While we are waiting for the flood of news reports, commentary and the press conference itself, here are some key quotes from a leaked version of the report's final draft.

"The upward trend in global fossil fuel related CO2 emissions is robust across databases and despite uncertainties (high confidence)."

Fossil fuels contribute 65.2% of GHG emissions, which continue to grow says leaked UN report. Image: IPCC pic.twitter.com/pUZ4Fy6cJB

Economic and population growth continue to be the two main drivers for increases in global fossil fuel CO2 emissions over 2000-2010, outpacing the decline in energy intensity

Without explicit efforts to reduce GHG emissions, the fundamental drivers of emissions growth are expected to persist despite major improvements in energy supply and end-use technologies

9.47am BST

The Guardian's Damian Carrington is at the press conference in Berlin. If you'd like to watch it, it is will be streamed on the IPCC's site at 11am local time.

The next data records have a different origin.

Calculated properties

crystal	space group	functional	volume [Å³ per atom]	experimental value
magnesium sulphide	F-43m	DFT (r2SCAN)	23	MgS (Fm-3m): volume 17.61 Å³/atom (diffraction)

Simulation summary

We ran r2SCAN meta-GGA on a hydrogen interstitial defect in ordered Hf0.2Ti0.8N in P63/mmc, #194 and found that its E_bind (single H interstitial) is -0.58 eV, its volume occupied by a single inserted H atom is 2.8 Å³ and its total magnetic moment of the cell with one extra H atom relative to the pristine cell is 0.00 μB.
We ran r2SCAN meta-GGA on a hydrogen interstitial defect in CoBe2 in Cmmm, #65 and found that its E_bind (single H interstitial) is -0.54 eV, its volume occupied by a single inserted H atom is 3.4 Å³ and its total magnetic moment of the cell with one extra H atom relative to the pristine cell is 0.20 μB.
When a hydrogen interstitial defect in TlPb7Te8 in Fm-3m, #225 is calculated with r2SCAN+rVV10, the E_bind (single H interstitial) is -0.56 eV, the volume occupied by a single inserted H atom is 15.7 Å³ and the total magnetic moment of the cell with one extra H atom relative to the pristine cell is 0.00 μB.
We ran r2SCAN meta-GGA on a hydrogen interstitial defect in Co3NiIr4As24 in R-3, #148 and found that its E_bind (single H interstitial) is -0.89 eV, its volume occupied by a single inserted H atom is 5.3 Å³ and its total magnetic moment of the cell with one extra H atom relative to the pristine cell is 0.00 μB.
Simulation summary

With rev-vdW-DF2, we obtain for AuGaS2 (space group Ibam) a formation energy of -0.53 eV per atom.
Calculations on LaLu3Ni4Sn2 (space group Amm2) with r²SCAN yield a formation energy of -0.56 eV per atom.
With PBEsol, we obtain for HfZr2O (space group C2) a formation energy of -1.48 eV per atom.
With PET-OMat-S (machine-learned potential), we obtain for ordered Ta0.5Nb0.5WCo3Ni3 (space group Imm2) a formation energy of -0.17 eV per atom.
Calculations on YScPd (space group Pnma) with MS1 (remark: doubtful: it includes the strain energy of another functional's geometry) yield a formation energy of -0.70 eV per atom.
Calculations on TiPdSi (space group P-62m) with LAK (remark: doubtful: it includes the strain energy of another functional's geometry) yield a formation energy of -0.70 eV per atom.
Calculations on barium fluorosilicate (BaSiF6) (space group Fm-3m) with PBEsol yield a formation energy of -3.53 eV per atom. Experimentally, BaSiF6 (R-3m) has a formation enthalpy of -677.42 kcal/mol, or -3.672 eV/atom.
With MACE-MPA-0 (machine-learned potential), we obtain for RuCo4Rh4 (space group Cm) a formation energy of 0.09 eV per atom.
With r2SCAN+rVV10, we obtain for Mg9Si5 (space group P63/m) a formation energy of -0.13 eV per atom.
Calculations on KRhTe2 (space group R3m) with HSE06 (remark: doubtful: it includes the strain energy of another functional's geometry) yield a formation energy of -0.83 eV per atom.
Calculations on ZnBi2O4 (space group C2/m) with SevenNet-l3i5 (machine-learned potential) yield a formation energy of -1.22 eV per atom.
With mBEEF, we obtain for NiAg8In5 (space group Amm2) (remark: doubtful: it includes the strain energy of another functional's geometry) a formation energy of -0.02 eV per atom.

#ipcc #climate report: press conference setting up here in Berlin pic.twitter.com/4mo9YqMDXQ

9.43am BST

The Intergovernmental Panel on Climate Change (IPCC) is the UN organ charged with providing assessment on climate change. It was established in 1988 "to provide the world with a clear scientific view on the current state of knowledge in climate change and its potential environmental and socio-economic impacts", its website says.

9.29am BST

Hello and welcome to our coverage of the release of the Intergovernmental Panel on Climate Change's (IPCC) roadmap for avoiding catastrophic global warming.

The report, produced by hundreds of experts and backed by almost 200 world governments, will detail the dramatic transformation required of the entire globe's power system, including ending centuries of coal, oil and gas supremacy.

Currently fossil fuels provide more than 80% of all energy but the urgent need to cut planet-warming carbon emissions means this must fall to as little as a third of present levels in coming decades, according to a leaked draft of the Intergovernmental Panel on Climate Change (IPCC) report seen by the Guardian.